Urjit Patel completes his second year as Reserve Bank of India (RBI) governor on Tuesday. Not too many finance ministry bureaucrats seem to be fond of him. Ditto bankers. The reasons are different though. Patel’s predecessor Raghuram Rajan took over in the thick of the taper tantrum and D. Subbarao, who Rajan succeeded, had seen the collapse of Lehman Brothers Holdings Inc. a few days after he took over. For Patel, demonetisation was baptism by fire.
He got a lot of flak for it but on previous two occasions too (1946 and 1978), the past RBI governors—C.D. Desmukh and I.G. Patel —could not prevent demonetisation. It was a government move like the 1969 bank nationalization, of which then RBI governor L.K. Jha was kept in the dark till the last moment.
To his credit, Patel has not wavered from his mission of inflation-fighting and cleaning up the mess of bad loans. And, he calls a spade a spade even though it’s not music to the ear for the government—that is, of course, when he decides to speak.
Unlike in the past, the RBI monetary policy is no longer a governor’s policy. The six-member monetary policy committee (MPC) now takes the call. The framework has been put in place following the suggestions of an expert panel, headed by Patel himself. Since June, the policy rate has been raised twice and, at every policy statement, Patel reiterates his intolerance for inflation moving beyond the medium-term target of 4% within a band of +/- 2%.
In his first year, he spurned the invitation of the finance ministry for a meeting with the MPC members and made public his displeasure with the farm loan waivers announced by states. In the second, the skirmishes continued while the issues have changed. They, in fact, intensified after Patel said regulatory power should be ownership-neutral. His argument is all commercial banks are regulated by RBI under the Banking Regulation Act but the public sector banks (PSBs) are regulated by the government too, their majority owner. This restrains RBI from exercising certain powers which it has over the private banks.
Many interpreted this as Patel’s attempt to cover up the perceived failure of the banking regulator to prevent frauds. Has he said anything new? It was just a reiteration of what a government-appointed panel, headed by former RBI governor M. Narasimham, had pointed out 27 years ago—the dual control over the banking system of the finance ministry and RBI should end. While most of the recommendations of the Narasimham panel have been implemented, the government has been ignoring this.
While briefing a parliamentary panel whose members include former prime minister Manmohan Singh, Patel once again sought more powers to oversee the PSBs. He also said no central bank nominee should be on the boards of PSBs to avoid “any conflict of interest”.

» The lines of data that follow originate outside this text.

We ran PBE on CeScSbH (space group I4/mmm) and found that its maximum local magnetic moment is 0.90 μ_B, its saturation magnetisation μ_0M_s is 0.23 T, its magnitude of the spin polarisation P at the Fermi energy is 80 % and its energy by which FM order is favored over the best competing order is 23 meV per magnetic atom. We ran r2SCAN on FeCo<sub>2</sub>Ir<sub>2</sub> (space group I4/mmm) and found that its maximum local magnetic moment is 3.33 μ_B, its saturation magnetisation μ_0M_s is 1.68 T, its magnitude of the spin polarisation P at the Fermi energy is 21 % and its energy by which FM order is favored over the best competing order is 28 meV per magnetic atom.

DFT results

Task: estimate the r²SCAN+rVV10 result for Cu2Ti in Cmcm, No. 63.
Answer: N(E) within ~0.2 eV of E_F 0.521 states/eV per atom

Task: estimate the PBEsol result for the CN4Zr5(100) surface in C2/m, No. 12 (14.0-Å-thick slab).
Answer: N(E) within ~0.2 eV of E_F 0.322 states/eV per atom

Task: estimate the vdW-DF-cx result for CoAl in R-3m.
Answer: N(E) within ~0.2 eV of E_F 0.913 states/eV per atom, mean Fermi speed 3.453 10⁵ m/s, DOS spin polarization near E_F -23.22 % and maximum local spin moment 0.617 μB

Task: estimate the SCAN result for a (001) thin film of Ge2Hf (thickness ≈ 9 Å).
Answer: N(E) within ~0.2 eV of E_F 0.335 states/eV per atom

Task: estimate the PBEsol result for Ge2Ru in Fm-3m, No. 225.
Answer: N(E) within ~0.2 eV of E_F 0.801 states/eV per atom and mean Fermi speed 4.591 10⁵ m/s

Q: What does PBE give for the (311) surface of delta′-LiAl3 in Pm-3m (12.1 Å film)?
A: The N(E) within ~0.2 eV of E_F is 0.364 states/eV per atom.

Task: estimate the PBE result for Cu3InO2 in R-3m, No. 166.
Answer: N(E) within ~0.2 eV of E_F 0.079 states/eV per atom

Task: estimate the LDA result for the oP10-B4Cr(010) surface (10.9-Å-thick slab).
Answer: N(E) within ~0.2 eV of E_F 0.309 states/eV per atom

Q: What does PBEsol give for the CN2Ti3(010) surface in C2/c, No. 15 (13.5-Å-thick slab)?
A: The N(E) within ~0.2 eV of E_F is 0.358 states/eV per atom.

Task: estimate the RPBE result for the AuNiSn2(10-10) surface in P-3m1, No. 164 (10.8-Å-thick slab).
Answer: N(E) within ~0.2 eV of E_F 0.603 states/eV per atom

Q: What does r²SCAN give for the CNNb4(010) surface in P21/m, No. 11 (4.7-Å-thick slab)?
A: The N(E) within ~0.2 eV of E_F is 0.651 states/eV per atom.

Task: estimate the PW91 result for the C2NbTa(11-20) surface in P-6m2, No. 187 (4.7-Å-thick slab).
Answer: N(E) within ~0.2 eV of E_F 0.809 states/eV per atom

Task: estimate the PBEsol result for the N2TaV(100) surface in Imm2, No. 44 (7.2-Å-thick slab).
Answer: N(E) within ~0.2 eV of E_F 0.695 states/eV per atom

Q: What does PBEsol give for the (11-20) surface of NiPt in R-3m (8.0 Å film)?
A: The N(E) within ~0.2 eV of E_F is 1.651 states/eV per atom, the DOS spin polarization near E_F is -58.49 % and the maximum local spin moment is 0.923 μB.

Q: What does LDA give for the Al2AuCu(100) surface in P21/m, No. 11 (12.4-Å-thick slab) (remark: doubtful: the k-mesh, or the interpolation on it, may be too coarse)?
A: The N(E) within ~0.2 eV of E_F is 0.256 states/eV per atom.

Q: What does LDA give for the HfMoN2(100) surface in Pnnm, No. 58 (7.5-Å-thick slab)?
A: The N(E) within ~0.2 eV of E_F is 0.700 states/eV per atom.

VMoC [P3m1] | r²SCAN | E_form: -0.35 eV atom⁻¹
Ba2ZnTeF4 [Pm] | r²SCAN | E_form: -3.17 eV atom⁻¹
Mn3Fe3As2P [P-62m] | r²SCAN | E_form: -0.34 eV atom⁻¹
D019 Zr3Al | r²SCAN | E_form: -0.30 eV atom⁻¹
LiAl2SbO6 [R3] | r²SCAN | E_form: -2.55 eV atom⁻¹
Sc2Hf3Co3Cu2Ge2Sb3 [R3m] | r²SCANh | E_form: -0.64 eV atom⁻¹
La3BeSb5 [P63/mcm], spin polarization neglected | r²SCAN+rVV10 | E_form: -0.83 eV atom⁻¹
AlVO3 [R-3] | r²SCAN+U+rVV10 | E_form: -2.94 eV atom⁻¹
In32Sb2Te15S31 [Cm] | HSEsol | E_form: -0.53 eV atom⁻¹
RaTiN2 [Cmce] | r²SCAN+rVV10 | E_form: -1.48 eV atom⁻¹
Y7AlGeSi7O28 [P1] | PBE0 | E_form: -3.24 eV atom⁻¹
SrAg2Sn2Cl8 [Pnn2] | r²SCAN+rVV10 | E_form: -1.37 eV atom⁻¹
Ca7Mn8Si17O48 [P1] | r²SCAN+U | E_form: -2.96 eV atom⁻¹
La15Pt7Ge9 [P21/m] | r²SCAN | E_form: -1.01 eV atom⁻¹
Sr2BiVO6 [Cmc21] | r²SCAN | E_form: -2.69 eV atom⁻¹
NiZnSb [F-43m] | r²SCAN | E_form: -0.24 eV atom⁻¹
FeAlN2 [P3m1] | r²SCAN | E_form: -0.82 eV atom⁻¹
Co2GeAs5 [P1], spin polarization neglected | r²SCAN | E_form: -0.18 eV atom⁻¹
MgPt [P4/mmm] | r²SCAN-L | E_form: -0.89 eV atom⁻¹ [experimental value: MgPt (P213): formation enthalpy -157 kJ/mol (give or take 0.022, at 298 K, by solution calorimetry)]
NaNi2Si2 [I4/mmm] | r²SCAN | E_form: -0.30 eV atom⁻¹
Ba7NiFe8As16O44 [Pm] | r²SCAN+U | E_form: -1.89 eV atom⁻¹
Ag2Au3Sc5O10 [C2/m] | r²SCAN | E_form: -2.47 eV atom⁻¹
Fe3CoGa [Cm] | r²SCAN | E_form: -0.12 eV atom⁻¹
ThCr2Si2-type SrCo2Si2 | r²SCAN | E_form: -0.46 eV atom⁻¹
SrSi6N8 [Imm2] | r²SCAN | E_form: -1.30 eV atom⁻¹
W9Tc11Zn3Si37 [P4mm] | r²SCAN | E_form: -0.38 eV atom⁻¹
Cu3Sc2AlO6 [P63/mcm] | r²SCAN | E_form: -2.46 eV atom⁻¹
brookite titania | HSE | E_form: -3.19 eV atom⁻¹ [experimental value: formation enthalpy -941.8 kJ/mol, or -3.254 eV/atom (brookite, 298 K)]
W7Re2B4C7 [P3m1] | r²SCAN | E_form: -0.23 eV atom⁻¹
Y3PdAg [R3] | r²SCAN | E_form: -0.46 eV atom⁻¹
KInSe [Cmcm] | r²SCAN+rVV10 | E_form: -0.98 eV atom⁻¹
TiTa2WP4 [Pmm2] | r²SCAN | E_form: -0.93 eV atom⁻¹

First-principles data

near-interfacial V_O defect containing 2 added F atoms, a-Al₂O₃ on a-InGaZn₄O₇, distance from interface 1 into the amorphous InGaZn₄O₇: 6.4 Å
functional: r2SCAN
remark: one site in one model; not checked against measurements
binding energy (positive if bound) relative to 2 separate atoms of interstitial F 7.0 Å into the amorphous InGaZn₄O₇, Fermi level at the CBM of amorphous InGaZn₄O₇: 1.20 eV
First-principles data

According to r2SCAN+rVV10, a surface Al atom (bonded to 3 O, and to Cl of the adsorbate; 0.5 Å above the adsorbate-free surface's top heavy atom) beside reacted GeCl4 (split into Cl3Ge (on Al and O) and Cl (on Al)) on bare α-Al2O3(0001) (coverage 0.73 per nm²) (remark: other products may be lower) has a shortest bond length Al-O of 1.75 Å, a longest bond length Al-O of 1.78 Å and a bond length Al-Cl (to the adsorbate) of 2.14 Å.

The list of issues on which RBI and the government have differing views is long. Despite the government’s nudge, the central bank has not diluted its stand on taking the power sector defaulters to the National Company Law Tribunal. The government seems to want RBI to take a relook at its prompt corrective action norms which do not allow weak banks to expand business. RBI cannot afford to dilute the bad loan recognition and resolution norms for defaulters in the power sector as that will compromise the sanctity of the Insolvency and Bankruptcy Code, a watershed towards improving the credit culture in India.

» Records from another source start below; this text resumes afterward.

First-principles data

cell of 16 MgO formula units in the NaCl structure with 1 Be substituting for Mg, (111) film at -1% biaxial strain, space group Cm, pseudocubic axes a ≤ b ≤ c; LDA (remark: the same calculation in PBEsol on the r2SCAN+rVV10 structure missed its lab check); ε$_{∞}$,aa 3.12; high-frequency dielectric constant along b 3.12; cc component of the high-frequency dielectric tensor ε$_{∞}$ 3.13
aqueous [La(NO3)(H2O)7]²⁺, square antiprismatic, singlet, ligand bound by 1 O; ligand, in any protonation state: nitrate; B3LYP-D4/C-PCM with no outer waters; length of the lanthanum–oxygen bond to the ligand 2.653 Å; d$_{min}$(La–OH2) 2.618 Å; largest La–O$_{w}$ bond distance 2.639 Å
H⁻ formation from gas-phase TiH by electron attachment with loss of atomic Ti; CCSD(T)//ωB97X-D3(BJ) (remark: not checked against measurements; a ground state's spin is unsure); E$_{th}$ (thermochemical, 0 K) 1.38 eV
α-Al$_{2}$O$_{3}$ (#167), vacancy-Si pair ($\mathrm{V_{Al}}$–$\mathrm{Si_{Al}}$), charge +1, spin 3/2, about C3 symmetry, nucleus: O with 3 Al at 1.87 to 1.94 Å, with the most spin, mean of 3 alike; HSE06 (remark: the ground state is unsure); oxygen-17 hyperfine interaction tensor eigenvalue closest to zero 24.6 MHz; principal component of A(¹⁷O) with the second-largest magnitude 24.8 MHz; principal component of A(¹⁷O) with the largest absolute value -97.4 MHz; core contribution to the ¹⁷O Fermi contact term 34.0 MHz
gaseous methylgallium (GaMe), C atom (bonded to 3 H and Ga), isolated molecule; PBEsol ΔSCF on r2SCAN+rVV10 geometries (remark: its lab check passed, but lacked some of these elements); C 1s core ionization energy (vacuum-level reference, calibrated using one measured peak) 289.39 eV; C 1s binding energy shift relative to C bonded to 4 H in gas-phase CH$_{4}$ -1.45 eV
gas-phase reaction cyclo[CH2CHCHCH2CHCHCHCH] → cyclo[CHCHCHCHCHCHCHCH] + H2; RPBE//PBE0-D3(BJ) (remark: the same calculation in ωB97M-V missed its lab check on main-group barriers); one-step enthalpy of activation, 298 K 248.6 kJ/mol
Mo(C$_{6}$H$_{6}$)(CO)$_{3}$ adsorbed on the Mo(110) surface precovered with 11.4 × 10^14 O atoms/cm², 1.75 nm² cell; rev-vdW-DF2 (remark: the layer rearranges into a higher form than its reference, and a lower one may exist; the layer has a lower arrangement that the search missed); Bader net charge Q$_{ads}$ -1.69 e; change in surface work function after adsorption -1.28 eV; largest harmonic frequency of the adsorbed species 3120 cm^-1
the aqueous conversion of [Ni(C2H5O7P2)(H2O)4]⁻ (octahedral, triplet, ligand bound by 2 phosphoryl O, protonated at alcohol O and phosphoryl O) to [Ni(C2H5O7P2)(H2O)3]⁻ (octahedral, triplet, ligand bound by 3 phosphoryl O, protonated at alcohol O and phosphoryl O), balanced by liquid water; ligand, in any protonation state: 1-hydroxyethane-1,1-diphosphonate; PBE0-D3(BJ)/SMD//B3LYP-D4 with no outer waters (remark: not checked against measurements); standard Gibbs free energy change at 25 °C 5.9 kJ/mol
P42/nmc-phase Hf$_{0.5}$Zr$_{0.5}$O$_{2}$ whose cation sites are 12.5% Y and whose O sites are 3.12% vacant, the vacancies compensating the dopant, clamped to the polar phase's (111) plane at 0% biaxial strain, in its own lowest orientation, one quasi-random Hf14Zr14Y4O62 cell; PBEsol (remark: not checked against measurements; the tetragonal cell is distorted, and is tetragonal only on average); shortest axis of the pseudocubic unit cell 5.114 Å; intermediate pseudocubic lattice parameter 5.122 Å; longest pseudocubic lattice constant 5.146 Å
asymmetric 22.6° grain boundary (13 -11 3)/(7 13 -9) (Σ13) in fcc Rh; r²SCAN (remark: not checked against measurements); GB energy 1.33 J/m2
reaction H2* → 2 H* on Al-terminated γ-TiAl(110); r2SCAN+rVV10//rev-vdW-DF2 (remark: the same calculation in rev-vdW-DF2 missed its lab check; a lower path, on which other bonds change too, may exist; the slab's lower magnetic state isn't used); intrinsic activation energy of the surface step, from the adsorbed reactant 0.87 eV; saddle-point energy with respect to the gaseous reactant 0.83 eV
monoclinic ZrO2 (P21/c), vacancy of Zr, net spin 0 μB at charge -2 and 1 μB at charge -3, in a metastable form at charge -2; r²SCAN (remark: one charge is never the lowest (negative U); one vibration describes it poorly; the host also self-traps holes; from an extrapolated curve; such barriers missed their lab check, and real ones can be far lower); classical thermal barrier for hole capture from the 1D configuration-coordinate model, starting charge state -3 0.37 eV; E$_{b}$ (Marcus), hole capture, q = -3 0.47 eV
pre-reaction complex for the gas-phase abstraction reaction AlH(CH$_{3}$)$_{2}$ + CH$_{3}$ → Al(CH$_{3}$)$_{2}$ + CH$_{4}$, doublet; PW6B95-D3(BJ)//ωB97X-D3(BJ) (remark: not checked against measurements); enthalpy relative to the separated reactants at 298 K -29.2 kJ/mol
bond-cleaving attack of HF, accompanied by AcOH, on the Si–N bond of the Si3N4 cluster model SiF$_{3}$-NHSiH$_{3}$ in water, 3 further explicit waters, etchant at 1 mol/L, its parts already together, associative path; ωB97M-V/C-PCM//B3LYP-D4 (remark: this method missed its lab check; the change with temperature is unreliable; ωB97M-V's Si-N barriers are far below those from measured etch rates); log10(k$_{Eyring}$/s⁻¹) per bond at 80 °C with 1 mol/L pre-associated etchant 4.3
Si impurity in the coherent twin boundary (Σ3 [1$\bar{1}$0](111) symmetric tilt) of FCC Ir, substituting for Ir, 1.3 solute atoms per nm²; r²SCAN; nearest-neighbour Si–Ir spacing (minimum) 2.68 Å; silicon solute charge by Bader partitioning 1.03 e; Δδ$_{n}$ (normal expansion, relative to clean GB) -0.01 Å
vacancy-compensated La-doped HfO$_{2}$ (monoclinic, P21/c) with 12.5% La on cation sites and 3.12% vacancies on O sites, stress-free, one quasi-random Hf28La4O62 cell; PBEsol; ⟨ε^S⟩, static relative permittivity 19.4; lowest principal clamped static permittivity ε^S 16.8; intermediate principal low-frequency dielectric constant at constant strain, ionic plus electronic 19.9; maximum principal value of the clamped static dielectric tensor (constant strain) 21.6
Au (#225), Ru substitutional; RPBE + defect scattering theory (remark: it's magnetic in only some functionals); specific residual resistivity (dilute limit) 8.60 μΩ cm per at.%
sinoite (Si$_{2}$N$_{2}$O), vacancy-F pair ($\mathrm{V_{N}}$–$\mathrm{F_{O}}$), charge -1, spin 1/2, about C1 symmetry, nucleus: N with 3 Si at 1.69 to 1.82 Å, 1.82 Å from the atom with the most spin; DD-PBE0 on HSE06 geometries; ¹⁴N isotropic hyperfine coupling constant 28.6 MHz; nitrogen-14 anisotropic hyperfine parameter (A∥ − a)/2 2.12 MHz; ¹⁴N quadrupole coupling constant e²qQ/h -2.04 MHz; site spin magnetisation (Voronoi-cell integration) 0.053 electrons
a-InGaZnO$_{4}$ containing one V_O (cooling rate = 3 K/ps), 168-atom sample no. 6; HISS + transition-state theory with r2SCAN prefactors (remark: a learned potential made the glass; not checked against measurements); E$_{a}$ of defect diffusion in charge state +2, 100–400 °C 1.66 eV; log D$_{0}$ (base 10, D$_{0}$ in cm²/s) from the Arrhenius relation D = D$_{0}$ exp(-E$_{a}$/kT), q = +2, 100 to 400 °C -1.6
vacancy-compensated Sc-doped Hf$_{0.5}$Zr$_{0.5}$O$_{2}$ (monoclinic, P21/c) with 6.25% Sc on cation sites and 1.56% vacancies on O sites, clamped to the polar phase's (001) plane at +3% biaxial strain, in its own lowest orientation, one quasi-random Hf15Zr15Sc2O63 cell; r²SCAN (remark: not checked against measurements); film energy relative to the polar orthorhombic phase (Pca2_1) film -117.0 meV per formula unit
CoCp2 adsorbed on Si(100)-(2×1), with one Cl on each dimer atom, coverage 0.85 per nm², intact; rev-vdW-DF2//r2SCAN+rVV10 (remark: not checked against measurements; the gap nearly closes, so it's sensitive to the cell and method); adsorption energy (negative if bound) -0.95 eV
HfAl$_{2}$O$_{5}$ with an amorphous structure, one H2O molecule, at one cell's lowest site, centred 1.98 Å from the nearest atom of the undisturbed glass, closest contact H to O 1.50 Å; r2SCAN on r2SCAN+rVV10 geometries (remark: not checked against measurements; a learned potential made the glass; for the intact gas, which may also react with the glass); incorporation energy E$_{inc}$ (free-gas reference, negative means bound) -0.77 eV
gaseous W(CO)5(PEt3); PBE0-D3(BJ); permanent dipole moment 6.25 D; HOMO level -6.32 eV; calculated ΔE$_{HOMO}$-LUMO 4.96 eV; ZPE 639.2 kJ/mol; S°(298 K) 662 J/(mol K); calculated harmonic wavenumber of the strongest IR absorption band 2042 cm^-1
gas-phase dissociation Ge(OH)(acac) → Ge(OH) + acac, acac: acetylacetonato; PBE0-D3(BJ)//ωB97X-D3(BJ) (remark: not checked against measurements); bond cleavage energy at 0 K 4.00 eV
HCl-induced splitting of In(OH)$_{2}$(H$_{2}$O)-AsH$_{2}$ (InAs model cluster) at its In–As bond under aqueous conditions, 3 further explicit waters, etchant at 1 mol/L, its parts already together, a path on which the metal first binds the new group; r2SCAN-D4/SMD//B3LYP-D4 (remark: this method missed its lab check; the metal has fewer neighbors than in many solids, so may react far more easily than its film; the metal may hold too few waters; ωB97M-V's barriers on metals are below measured ones); Δ‡G at 25 °C (greatest increase from the reactants or any preceding local minimum) 89.6 kJ/mol; log10(k$_{Eyring}$/s⁻¹) per bond at 25 °C with 1 mol/L pre-associated etchant -2.9
the intermediate in the aqueous cleavage of the In-N bond of In(OH)F(H2O)-NHIn(OH)2(H2O) (a cluster model of InN) by HF with H3O⁺, 3 further explicit waters, etchant at 1 mol/L, its parts already together, a path on which the metal first binds the new group; at this point: with the bond whole and a new group other than water on the metal; ωB97M-V/SMD//B3LYP-D4; In–N(leaving group) Wiberg bond index 0.45; partial charge on the central In from IAO population analysis 1.62 e; partial charge on the leaving nitrogen from intrinsic atomic orbital analysis -1.00 e
amorphous SiO$_{2}$ with 4.1 OH per 100 Å² of surface, reaction O-[C4H12NSi]* + MoOCl4 → O-MoCl4(O[C4H12NSi])* at a full inhibitor layer of bis(dimethylamino)dimethylsilane (bound by SiMe2(NMe2)2 + H* → SiC4H12N* + C2H7N; 2.1 per nm²), 1.45 nm² cell; r2SCAN+rVV10 (remark: one patch of a glass that a learned potential made; the slab has a lower form); shorter of the two reacting Si-O distances at the TS 1.69 Å; transition-state Si-O distance of the reacting pairs, longer of the two 2.10 Å; reacting Mo–O bond distance at the saddle point 2.44 Å
dissociative ionization of gas-phase MoCl$_{2}$I by electron impact to give MoCl$_{2}$⁺ + I + 2e⁻; B2GP-PLYP-D3(BJ)//ωB97X-D3(BJ) (remark: not checked against measurements); E$_{th}$ (thermochemical, 0 K) 11.33 eV
glassy Ga$_{2}$O$_{3}$, O atom (bonded to 3 Ga; 3.39 Å from the defect) at an O vacancy holding one H (charge -1; as H on metal; the missing O was bonded to 4 Ga; nearest metals Ga at 1.2 Å, Ga at 1.5 Å, Ga at 3.2 Å, Ga at 3.4 Å and Ga at 3.4 Å); r²SCAN (remark: not checked against measurements; a learned potential made the glass; metals trap two of the electrons, and in HSE06 such forms are almost never as stable as charge +1; without the cell's charged background, about 0.2 eV higher per unit of positive charge; with the core hole its sign may differ); O 1s binding energy shift in the initial-state approximation, relative to the O mean in the pristine film 0.26 eV; O 1s binding energy shift without final-state effects, relative to the same atom in the absence of the defect -0.04 eV
amorphous Ta2O5 with 4.7 OH per nm², reaction [C4H9O3P]H* + MoO2Cl2 → [C4H9O3P]MoO2Cl* + HCl at a full inhibitor layer of butylphosphonic acid (bound by BuPO3H2 + OH* → PC4H10O3* + H2O; 4.7 per nm²), 1.27 nm² cell, gas at 10 Pa; transition-state theory on ωB97M-V//r2SCAN+rVV10 (remark: not checked against measurements; one patch of a glass that a learned potential made; the slab has a lower form; with estimated vibrations); Arrhenius activation energy of the surface reaction starting from the adsorbed state at 400 °C 0.75 eV; log10 of the surface reaction rate constant relative to the adsorbed state, k in s⁻¹, T = 400 °C 6.9; log10 of the backward rate constant (s⁻¹) at 400 °C 12.4; decadic logarithm of the reaction probability per incident molecule at 400 °C -6.5
an adatom of N on free-standing monolayer InSe; r2SCAN+rVV10; lowest-energy charge state for a mid-gap Fermi level 0.00 e
intermetallic NaTl (#194), r2SCAN structure; LAK + Boltzmann transport with a constant mean free path (remark: the same calculation in r2SCAN missed its lab check; so anisotropic that a polycrystal's value can lie far from the mean); normal Hall coefficient at 295 K (low field along a, negative for n-type conduction) -94.9 ×10⁻¹⁰ m³/C; ordinary Hall resistivity per unit field ρ$_{H}$/B at 295 K for weak B along c (negative for electron-like conduction) -18.6 ×10⁻¹⁰ m³/C; directional mean of the ordinary Hall coefficient for ω$_{cτ}$ ≪ 1 at 295 K (R$_{H}$ < 0 for electrons) -69.4 ×10⁻¹⁰ m³/C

The new RBI, under Patel, has zero tolerance for non-compliance. The board of Axis Bank had to cut short its CEO’s tenure while Yes Bank is anxiously waiting for another term of its CEO who has been asked to continue “till further notice”. The promoters of two small finance banks have stepped down as CEOs as they couldn’t conform to ownership norms. Kotak Mahindra Bank’s plan to dilute the promoter’s stake has not got the central bank’s nod. For banks, the days of regulatory forbearance are over.

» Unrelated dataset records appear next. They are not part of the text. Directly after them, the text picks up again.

Simulation summary

compound & space group & case & method & remark & result \\
\hline
SnRh3(10-10) slab & P63/mmc & 9.6 Å thick film & OFR2 & - & density of states within about 0.2 eV of the Fermi level 0.902 states/eV per atom \\
NbMo4Cr & P4/mmm & (101) surface, 11.8 Å film & r²SCAN+rVV10 & - & density of states within about 0.2 eV of the Fermi level 0.745 states/eV per atom \\
Y8Zn2In & C2/m & (110) surface, 4.8 Å film & hybrid DFT (HSE06) & - & density of states within about 0.2 eV of the Fermi level 0.977 states/eV per atom \\
hexagonal tantalum diboride(10-11) slab & - & 16.6 Å thick film & rev-vdW-DF2 & - & density of states within about 0.2 eV of the Fermi level 0.268 states/eV per atom \\
SnAsSe3 & P63mc & 2D slab, number of layers: 2 & MS-PBEl & - & density of states within about 0.2 eV of the Fermi level 0.521 states/eV per atom \\
AlTaY(100) slab & P4/nmm & 4.1 Å thick film & DFT (r2SCAN) & - & density of states within about 0.2 eV of the Fermi level 0.856 states/eV per atom \\
Al2ZnCu2(100) slab & Pmmn & 6.1 Å thick film & r²SCAN+rVV10 & - & density of states within about 0.2 eV of the Fermi level 0.338 states/eV per atom \\
Co3Fe2 & R-3m & - & DFT (r2SCAN) & not the ground state & density of states within about 0.2 eV of the Fermi level 0.785 states/eV per atom; spin polarisation near the Fermi level -67.15 %; largest spin moment on one atom 2.718 μB \\
InZnRhSr(11-20) slab & R3m & 4.4 Å thick film & DFT (r2SCAN) & - & density of states within about 0.2 eV of the Fermi level 0.615 states/eV per atom \\
SrCa5Zn6 & Cmmm & (100) surface, 7.8 Å film & r²SCAN+SOC & - & density of states within about 0.2 eV of the Fermi level 0.814 states/eV per atom \\
MgGa & Cmcm & (110) surface, 11.0 Å film & optB86b-vdW & doubtful & density of states within about 0.2 eV of the Fermi level 0.288 states/eV per atom \\
Bi2RhCa & P4/nmm & - & DFT (LDA) & - & density of states within about 0.2 eV of the Fermi level 0.723 states/eV per atom \\
TaFeSr2O6 & - & thin film exposing the (010) face, about 11 Å thick, with selenium in place of the outermost oxygen & DFT (r2SCAN) & - & density of states within about 0.2 eV of the Fermi level 0.152 states/eV per atom; spin polarisation near the Fermi level 2.66 %; largest spin moment on one atom 3.989 μB \\
FeCoSb4 & P2/m & (110) surface, 8.4 Å film & hybrid DFT (HSE06) & - & density of states within about 0.2 eV of the Fermi level 0.076 states/eV per atom; spin polarisation near the Fermi level 99.04 %; largest spin moment on one atom 2.652 μB \\
Mg2Co3Ga & - & (10-10) film, about 8 Å thick (on the ordered crystal's own axes), with Cu for the outermost Co & DFT (PBEsol) & - & density of states within about 0.2 eV of the Fermi level 0.846 states/eV per atom; spin polarisation near the Fermi level -37.63 %; largest spin moment on one atom 1.348 μB \\
Al5PdCo4(101) slab & P4/mmm & 8.3 Å thick film & BEEF-vdW & - & density of states within about 0.2 eV of the Fermi level 0.589 states/eV per atom; spin polarisation near the Fermi level -8.91 %; largest spin moment on one atom 1.478 μB \\
V4NiGa & Cmmm & (100) surface, 3.9 Å film & r²SCAN+rVV10 & - & density of states within about 0.2 eV of the Fermi level 1.239 states/eV per atom \\
InAu2Sr(10-10) slab & P63/mmc & 4.1 Å thick film & hybrid DFT (HSE06) & - & density of states within about 0.2 eV of the Fermi level 0.425 states/eV per atom \\
CuAg3(100) slab & P4/nmm & 8.5 Å thick film & DFT (r2SCAN) & - & density of states within about 0.2 eV of the Fermi level 0.348 states/eV per atom \\
CuFeO(110) slab & P4/nmm & 8.0 Å thick film & DFT (r2SCAN) & not the ground state & density of states within about 0.2 eV of the Fermi level 0.408 states/eV per atom; spin polarisation near the Fermi level -55.59 %; largest spin moment on one atom 3.606 μB \\
WVGeSi3(110) slab & P4mm & 4.5 Å thick film & r²SCAN+SOC & - & density of states within about 0.2 eV of the Fermi level 0.620 states/eV per atom \\
NbNiO4(001) slab & C2/m & 12.2 Å thick film & HSE03 & - & density of states within about 0.2 eV of the Fermi level 0.061 states/eV per atom; spin polarisation near the Fermi level 100 %; largest spin moment on one atom 1.335 μB \\
Ti3MoCo2 & P4/mmm & - & DFT (PBEsol) & - & density of states within about 0.2 eV of the Fermi level 0.881 states/eV per atom; shear modulus (Hill average) 53.75 GPa; Young's modulus (Hill average) 147.3 GPa; elastic constant C11 258.1 GPa; elastic constant C12 199.0 GPa; elastic constant C13 116.5 GPa \\
YNiGe2 & Cmcm & (100) surface, 6.1 Å film & r²SCAN+rVV10 & - & density of states within about 0.2 eV of the Fermi level 0.822 states/eV per atom \\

One can always argue that the new regime is too harsh on PSBs; the bad loans were created over a period and the banks should be given more time to deal with them. But that’s the headache of their majority owner, not the regulator. The government needs to decide on their fate—whether to use euthanasia for some of them or nurse them back to health by ensuring capital, independence of their boards and governance.
While the bankers are finding him too tough, the bureaucrats see him as reticent and analysts call him non-communicative, the key takeaway from his first two years is that Patel knows his onions and will not surrender the central bank’s independence.